December, 2021 - SCMA Rules updated


  • Date: 09/12/2021
December, 2021 - SCMA Rules updated

The Singapore Chamber of Maritime Arbitration (“SCMA”) updated its rules on 1st  December, 2021. The rules will apply to all arbitrations commencing on and after 1st  January, 2022 and can be found here.

Introduction

The SCMA Rules were amended to ensure that they remain relevant, and to make arbitration proceedings “user-friendly, cost-effective, efficient, and as far as possible, fuss-free”.
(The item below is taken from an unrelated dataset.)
Calculated properties

amorphous Si3N4 with 4.3 NH2 and 4.3 NH per nm², reaction NH2* + HexSH → C6H13S* + NH3 (HexSH = hexanethiol), 1.16 nm² cell by ωB97M-V//r2SCAN+rVV10 (remark: r2SCAN+rVV10 missed its lab check on barriers; a higher saddle may lie on the way; its edge-sharing tetrahedra may be unusually reactive; one patch of a glass that a learned potential made; the slab has a lower form) → transition-state energy relative to the adsorbed state 1.01 eV, transition-state level, with the zero of energy at the separated reactants 0.11 eV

We highlight a few key changes below.

Streamlining proceedings

  1. Close of proceedings: To provide greater certainty on the length of the arbitral process, unless the parties agree or the tribunal otherwise directs, proceedings shall be deemed to be closed three months from the date of any final written submission or final hearing (Rule 27.1).
     
  2. Tribunal’s power to prevent change of counsel: To prevent an abuse of process by parties changing representatives late in arbitration, the tribunal is empowered to withhold any approval to any party’s change of authorised representative if there is a substantial risk that such change might prejudice the conduct of the proceedings or the enforceability of any award (Rule 4.4).

Cost-effective measures

  1. Two arbitrators may constitute the tribunal: To reflect current shipping arbitration practice, where parties have agreed that three arbitrators are to be appointed but have not agreed to the procedure for their appointment, unless the parties expressly agree otherwise, the two arbitrators once appointed pursuant to Rule 8.4 shall constitute the tribunal for the time being.  The two arbitrators may appoint a third arbitrator before any substantive hearing or without delay if they cannot agree on any matter relating to the arbitration (Rule 8.4(c)). Where a third arbitrator has not been appointed, or if the third arbitrator’s position becomes vacant, the remaining two arbitrators shall have the power to make decisions, orders and awards (Rule 33.2).
     
  2. Oral hearings no longer mandatory: The tribunal has the discretion to decide if a hearing should be held or if the matter is to proceed on documents only. However, a hearing will be held if any party requests one (Rule 25.1).
     
  3. Increased monetary threshold for expedited procedure: The Expedited Procedure, with a threshold dispute value of US$300,000, replaces the Small Claims Procedure in the earlier edition of the rules, which had a threshold value of US$150,000 (Rule 44). This procedure is meant to be a quick and cost-effective method to resolve a dispute using a sole arbitrator with no oral hearing unless the tribunal so requires, and the tribunal shall issue the award within 21 days from the date of receipt of all parties’ case statements where no oral hearing is fixed.

Adoption of electronic methods

  1. Service by email: Service of any notice or communication by email to the addressee’s designated electronic mailing address is permitted (Rule 3.1(c)).
     
  2. Virtual hearings and case management meetings: Case management meetings and hearings may be held in person, by telephone, by video-conference, or in any other manner the tribunal deems appropriate (Rules 17.3 and 25.3).
     
  3. Electronic signing of awards: An award may be signed electronically and/or in counterparts (Rule 34.4).

Comments

The updates to the SCMA Rules are welcome as they aim to improve cost efficiency, and to streamline and modernise arbitral proceedings. Parties intending to adopt the SCMA Rules should consider using the model clause to avoid uncertainty as to the applicable law and forum for any dispute.